Welcome back to "Doggerel," where I ramble on about words and phrases that are misused, abused, or just plain meaningless.
The problem with this rhetorical question is that, irony of ironies, it's employed by people who have a habit of unnecessarily multiplying pluralities. In other words, they violate Occam's razor.
Take, for example, the topic of a psychic, like John Edward, who reportedly researches his victims before his sessions, and a woo who insists he's psychic. Which situation is more complicated?: The one where JE uses Google, obituaries, information-extracting accomplices, and cold reading techniques in addition to the previously stated hot reading ones, or that he uses psychic powers?
Well, if someone's directed you to this Doggerel in response to post or comment of yours, the answer may be surprising: The psychic power scenario is actually more complicated: We know that Google exists. We know that obituaries exist. We know that some people use accomplices to extract information. We know cold reading exists. (It's detailed in some stage magic books.) Any one of these may be able to suffice.

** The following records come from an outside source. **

Relaxed point defects in Ag2GaAlO4 (P-3m1)

Each is one defect in a periodic cell, named by the atoms that it adds and removes. Nearby atoms may have rearranged, and its site needn't be the most stable one. Unless it was free, the lattice is the bulk crystal's, which may come from another functional.

Al in place of one O atom (Ag24Al13Ga12O47, charge -1), loosely relaxed in r2SCAN:
96
Lattice="8.7933 5.0768 0 0 10.1537 0 0 0 12.3489" pbc="T T T"
O 2.897 1.704 0.93
O 1.451 9.315 0.933
O 1.439 4.169 0.957
O 4.383 4.223 1.009
O 7.359 4.278 0.966
O 0 6.782 1.009
O 2.92 6.751 1.023
O 5.844 6.76 0.976
O 4.398 9.307 1.01
O 7.322 9.335 0.969
O 5.864 11.867 1.022
Al 0.058 1.665 1.535
Ag 2.859 1.695 3.111
Ag 1.446 4.197 3.111
Ag 4.395 4.23 3.121
Ag 7.352 4.268 3.117
Ag 0.001 6.774 3.122
Ag 2.928 6.781 3.121
Ag 5.9 6.78 3.134
Ag 4.388 9.314 3.124
Ag 7.342 9.271 3.132
Ag 1.426 9.377 3.115
Ag 5.855 11.843 3.121
Ag 8.756 6.801 3.692
O 4.396 4.227 5.23
O 0.003 6.774 5.232
O 2.935 6.766 5.216
O 4.409 9.3 5.234
O 5.868 11.846 5.216
O 2.923 1.694 5.269
O 1.458 4.218 5.257
O 7.335 4.245 5.261
O 5.878 6.767 5.286
O 1.46 9.314 5.275
O 7.336 9.295 5.289
O 8.788 6.77 5.648
Al 0.001 5.094 6.181
Al 2.928 5.083 6.155
Al 5.848 5.068 6.184
Al 1.478 7.617 6.157
Al 4.397 7.607 6.166
Al 2.951 10.142 6.172
Al 5.87 10.158 6.166
Al 4.402 12.681 6.155
Al 7.321 12.692 6.158
Al 1.499 2.552 6.281
Al 7.298 7.633 6.3
Al 0.005 10.117 6.284
O 2.951 3.4 7.111
O 1.475 5.942 7.096
O 4.374 5.915 7.102
O 2.949 8.441 7.091
O 5.845 8.471 7.132
O 4.423 10.996 7.09
O 7.323 11.024 7.102
O 5.849 13.521 7.098
O 8.79 13.514 7.115
O 0.012 3.479 7.192
O 7.252 5.868 7.197
O 1.552 10.952 7.173
Ag 0.001 3.423 9.214
Ag 2.968 3.403 9.176
Ag 1.476 5.927 9.205
Ag 4.389 5.928 9.205
Ag 7.297 5.905 9.219
Ag 0.002 8.423 9.183
Ag 2.942 8.449 9.2
Ag 5.838 8.475 9.21
Ag 1.518 10.97 9.187
Ag 4.412 10.997 9.2
Ag 7.32 11.006 9.204
Ag 5.866 13.527 9.207
O 0.002 3.397 11.247
O 1.483 10.989 11.213
O 2.99 3.422 11.251
O 1.468 5.908 11.319
O 4.391 5.922 11.309
O 7.32 5.914 11.256
O 2.93 8.449 11.313
O 5.834 8.476 11.29
O 4.402 11.009 11.315
O 7.324 11.009 11.307
O 5.875 13.544 11.319
O 8.789 13.475 11.259
Ga 1.54 2.569 12.083
Ga 0.014 10.075 12.106
Ga 7.272 7.651 12.207
Ga 2.936 5.083 12.341
Ga 5.847 5.077 12.338
Ga 1.475 7.597 12.336
Ga 4.38 7.612 12.343
Ga 2.947 10.142 12.329
Ga 5.855 10.172 12.34
Ga 8.783 10.168 12.335
Ga 4.414 12.694 12.337
Ga 7.324 12.685 12.343

Al in place of one O atom (Ag24Al13Ga12O47, charge +2, atomic moments summing to 0.7 μB), loosely relaxed in r2SCAN:
96
Lattice="8.7933 5.0768 0 0 10.1537 0 0 0 12.3489" pbc="T T T"
Ga 4.407 2.545 0.016
Ga 5.859 5.07 0.024
Ga 1.475 7.617 0.017
Ga 4.385 7.622 0.015
Ga 2.936 10.146 0.025
Ga 7.319 12.696 0.018
O 2.885 1.717 0.988
O 1.36 4.178 0.996
O 4.373 4.238 1.039
O 7.344 4.255 1.044
O 2.926 6.747 1.039
O 5.909 6.794 0.984
O 1.449 9.328 1.042
O 4.422 9.313 1.04
O 7.428 9.259 0.984
O 5.867 11.827 1.039
O 8.792 11.813 0.998
Al 8.785 8.353 1.759
Ag 2.871 1.724 3.118
Ag 4.454 4.268 3.144
Ag 0.001 6.732 3.12
Ag 2.994 6.812 3.142
Ag 5.929 6.804 3.117
Ag 1.469 9.254 3.145
Ag 4.341 9.34 3.145
Ag 5.799 11.894 3.145
Ag 7.327 14.333 3.145
Ag 0.002 1.46 3.206
Ag 1.664 4.365 3.255
Ag 7.128 9.449 3.258
O 2.93 1.692 5.224
O 4.397 4.232 5.231
O 0 6.763 5.221
O 2.932 6.768 5.228
O 5.865 6.769 5.224
O 1.467 9.304 5.229
O 4.398 9.309 5.232
O 5.861 11.845 5.232
O 7.327 14.381 5.229
O 0.001 1.674 5.326
O 1.47 4.234 5.313
O 7.325 9.312 5.316
Al 0.001 0 6.2
Al 1.466 2.525 6.193
Al 0 5.083 6.2
Al 2.934 5.077 6.201
Al 5.858 5.075 6.174
Al 1.466 7.618 6.172
Al 4.396 7.611 6.171
Al 7.329 7.603 6.193
Al 2.936 10.152 6.175
Al 5.861 10.154 6.203
Al 4.398 12.688 6.173
Al 7.328 12.695 6.173
O 0.001 3.387 7.128
O 2.947 3.373 7.116
O 1.467 5.944 7.12
O 4.394 5.921 7.112
O 7.304 5.905 7.123
O 5.848 8.449 7.116
O 0 8.462 7.106
O 2.933 8.458 7.111
O 1.491 10.982 7.125
O 4.401 10.997 7.113
O 7.328 11.022 7.123
O 5.862 13.537 7.112
Ag 0 3.387 9.17
Ag 2.949 3.396 9.187
Ag 5.862 3.386 9.222
Ag 1.484 5.935 9.195
Ag 4.409 5.932 9.211
Ag 7.328 5.898 9.197
Ag -0.001 8.447 9.205
Ag 2.931 8.463 9.222
Ag 5.841 8.473 9.185
Ag 1.466 10.973 9.199
Ag 4.383 11.008 9.212
Ag 7.308 11.013 9.196
O 0 3.372 11.266
O 2.957 3.427 11.297
O 1.515 5.923 11.304
O 4.433 5.944 11.327
O 7.372 5.884 11.317
O 0 8.417 11.323
O 5.832 8.504 11.292
O 1.424 10.959 11.318
O 4.362 11.021 11.328
O 7.279 11.003 11.304
O 5.866 3.39 11.351
O 2.927 8.465 11.352
Ga 1.542 2.506 12.122
Ga 0 5.165 12.146
Ga 7.247 7.586 12.112
Ga 2.977 5.103 12.315
Ga 0 10.074 12.307
Ga 5.818 10.18 12.316

Al in place of one Ag atom (Ag23Al13Ga12O48, charge +2), loosely relaxed in r2SCAN:
96
Lattice="8.7933 5.0768 0 0 10.1537 0 0 0 12.3489" pbc="T T T"
Ga 4.403 2.543 0
Ga 1.486 2.55 0.028
Ga -0.001 5.073 0.01
Ga 2.937 5.082 0
Ga 5.864 5.08 0.01
Ga 1.465 7.607 -0.001
Ga 4.389 7.621 0
Ga 7.307 7.627 0.03
Ga 0 10.131 0.029
Ga 2.928 10.155 0.007
Ga 5.853 10.158 -0.001
Ga 7.327 12.684 0
O 4.398 4.233 1.037
O 2.929 6.769 1.036
O 4.392 9.31 1.033
O 5.861 11.848 1.035
O 8.792 11.844 1.036
O 2.924 1.697 1.053
O 1.464 4.223 1.057
O 7.333 4.235 1.056
O 5.865 6.773 1.054
O 1.458 9.311 1.053
O 7.326 9.302 1.053
O 8.79 6.769 1.356
Al 0.005 1.69 3.14
Ag 2.897 1.694 3.125
Ag 1.446 4.194 3.125
Ag 4.398 4.233 3.125
Ag 7.349 4.266 3.126
Ag -0.001 6.767 3.125
Ag 2.927 6.763 3.126
Ag 5.893 6.771 3.127
Ag 1.45 9.334 3.126
Ag 4.393 9.309 3.125
Ag 7.34 9.282 3.126
Ag 5.863 11.854 3.126
O 8.791 6.769 4.932
O 2.929 1.701 5.204
O 1.47 4.225 5.201
O 4.403 4.236 5.218
O 2.93 6.768 5.222
O 5.862 6.778 5.205
O 1.458 9.304 5.206
O 4.389 9.312 5.222
O 7.319 9.304 5.205
O 5.861 11.848 5.223
O 8.792 11.838 5.219
O 7.335 14.383 5.201
Al 4.408 2.548 6.17
Al 1.499 2.558 6.157
Al 2.944 5.083 6.17
Al 5.867 5.081 6.16
Al 1.463 7.601 6.171
Al 4.384 7.625 6.171
Al 7.295 7.635 6.155
Al -0.001 10.117 6.155
Al 8.791 10.148 6.16
Al 2.927 10.157 6.16
Al 5.848 10.16 6.171
Al 7.329 12.678 6.171
O 1.42 0.873 7.04
O 0 3.332 7.04
O 7.373 5.95 7.04
O 2.939 3.391 7.103
O 5.88 3.397 7.104
O 1.464 5.901 7.104
O 4.413 5.933 7.104
O 2.912 8.471 7.105
O 5.853 8.466 7.105
O 4.379 11.012 7.105
O 7.327 10.981 7.105
O 8.792 13.529 7.103
Ag 1.45 0.855 9.217
Ag 2.932 3.387 9.222
Ag 5.87 3.392 9.22
Ag 1.463 5.913 9.219
Ag 4.403 5.928 9.22
Ag 7.341 5.933 9.219
Ag 8.791 8.445 9.218
Ag -0.001 8.459 9.222
Ag 2.922 8.465 9.219
Ag 5.858 8.464 9.223
Ag 4.389 11.005 9.219
Ag 7.327 10.991 9.22
O 2.932 3.387 11.334
O 5.875 3.396 11.331
O 1.462 5.906 11.33
O 4.41 5.929 11.33
O 2.918 8.47 11.328
O 5.861 8.462 11.333
O 4.382 11.007 11.328
O 7.329 10.985 11.33
O 8.792 13.537 11.334
O 1.425 0.87 11.389
O 0 3.337 11.391
O 7.369 5.947 11.391

Al in place of one Ag atom (Ag23Al13Ga12O48, charge +1, atomic moments summing to 0.7 μB), loosely relaxed in r2SCAN:
96
Lattice="8.7933 5.0768 0 0 10.1537 0 0 0 12.3489" pbc="T T T"
Ga 1.475 2.544 0.027
Ga -0.001 5.075 0.002
Ga 2.934 5.08 -0.001
Ga 5.864 5.078 0.003
Ga 7.318 7.621 0.03
Ga -0.001 10.143 0.028
Ga 2.929 10.155 0.001
Ga 7.327 12.688 -0.001
O 2.931 1.694 1.036
O 1.466 4.231 1.037
O 4.397 4.232 1.032
O 7.327 4.23 1.038
O 2.93 6.77 1.033
O 5.859 6.771 1.038
O 1.463 9.307 1.036
O 4.393 9.309 1.031
O 7.325 9.309 1.037
O 5.861 11.847 1.033
O 8.792 11.845 1.031
O 8.791 6.77 1.262
Al 0.001 1.693 3.13
Ag 2.893 1.693 3.126
Ag 1.443 4.193 3.127
Ag 4.396 4.232 3.126
Ag 7.349 4.27 3.127
Ag -0.001 6.769 3.126
Ag 2.929 6.768 3.128
Ag 5.898 6.769 3.127
Ag 1.447 9.339 3.126
Ag 4.396 9.308 3.126
Ag 7.345 9.277 3.127
Ag 5.862 11.848 3.128
O 8.791 6.77 5.004
O 2.935 1.698 5.221
O 1.471 4.233 5.222
O 4.4 4.234 5.226
O 2.93 6.77 5.229
O 5.856 6.775 5.222
O 1.463 9.301 5.221
O 4.392 9.311 5.228
O 7.32 9.31 5.222
O 5.861 11.847 5.229
O 8.792 11.842 5.226
O 7.328 14.379 5.222
Al 1.483 2.549 6.152
Al 4.402 2.544 6.174
Al 2.937 5.08 6.174
Al 5.865 5.08 6.166
Al 1.463 7.609 6.174
Al 4.39 7.621 6.175
Al 7.309 7.626 6.152
Al 2.927 10.156 6.165
Al 5.854 10.157 6.175
Al 8.792 10.15 6.166
Al 7.328 12.685 6.174
Al 8.792 15.21 6.152
O 1.429 0.867 7.06
O -0.001 3.343 7.062
O 2.933 3.387 7.11
O 5.87 3.392 7.111
O 1.463 5.913 7.111
O 4.405 5.927 7.111
O 7.363 5.944 7.062
O -0.001 8.459 7.11
O 2.922 8.468 7.111
O 5.859 8.463 7.111
O 4.387 11.005 7.11
O 7.328 10.991 7.111
Ag 1.453 0.853 9.215
Ag 2.931 3.385 9.222
Ag 5.866 3.39 9.22
Ag 1.463 5.917 9.22
Ag 4.4 5.925 9.22
Ag 7.339 5.931 9.216
Ag 8.792 8.448 9.217
Ag -0.001 8.461 9.222
Ag 2.926 8.464 9.22
Ag 5.861 8.462 9.224
Ag 4.391 11.003 9.22
Ag 7.327 10.996 9.221
O 2.931 3.385 11.329
O 5.868 3.39 11.324
O 1.464 5.915 11.324
O 4.404 5.925 11.325
O 0 8.462 11.329
O 2.925 8.466 11.323
O 5.864 8.46 11.33
O 4.39 11.003 11.323
O 7.329 10.993 11.325
O 1.435 0.864 11.366
O 0 3.349 11.367
O 7.358 5.941 11.367
Ga 4.4 2.541 12.347
Ga 1.465 7.611 12.347
Ga 4.392 7.618 12.348
Ga 5.857 10.156 12.347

Psychic powers are, at best, in dispute, and unnecessary to explain JE's performances.
That's why the tests like Randi's are important: Eliminate the known explanations, so that psychic explanations and the like become necessary to explain the results.
Of course, if psychic powers and other woo things do exist, it becomes necessary to explain why no one has been able to pass a genuine test using them. It also becomes necessary to explain why paranormal research has made zero progress.
All of this applies pretty equally to all woo: They all posit entities that would easily pass some tests, but such tests always end in failure, and are typically avoided. Whether it's the alleged link between thimerosal and autism or Bigfoot, they all have to explain the evasions and failures, often citing an even more absurd entity: A conspiracy of millions that works perfectly.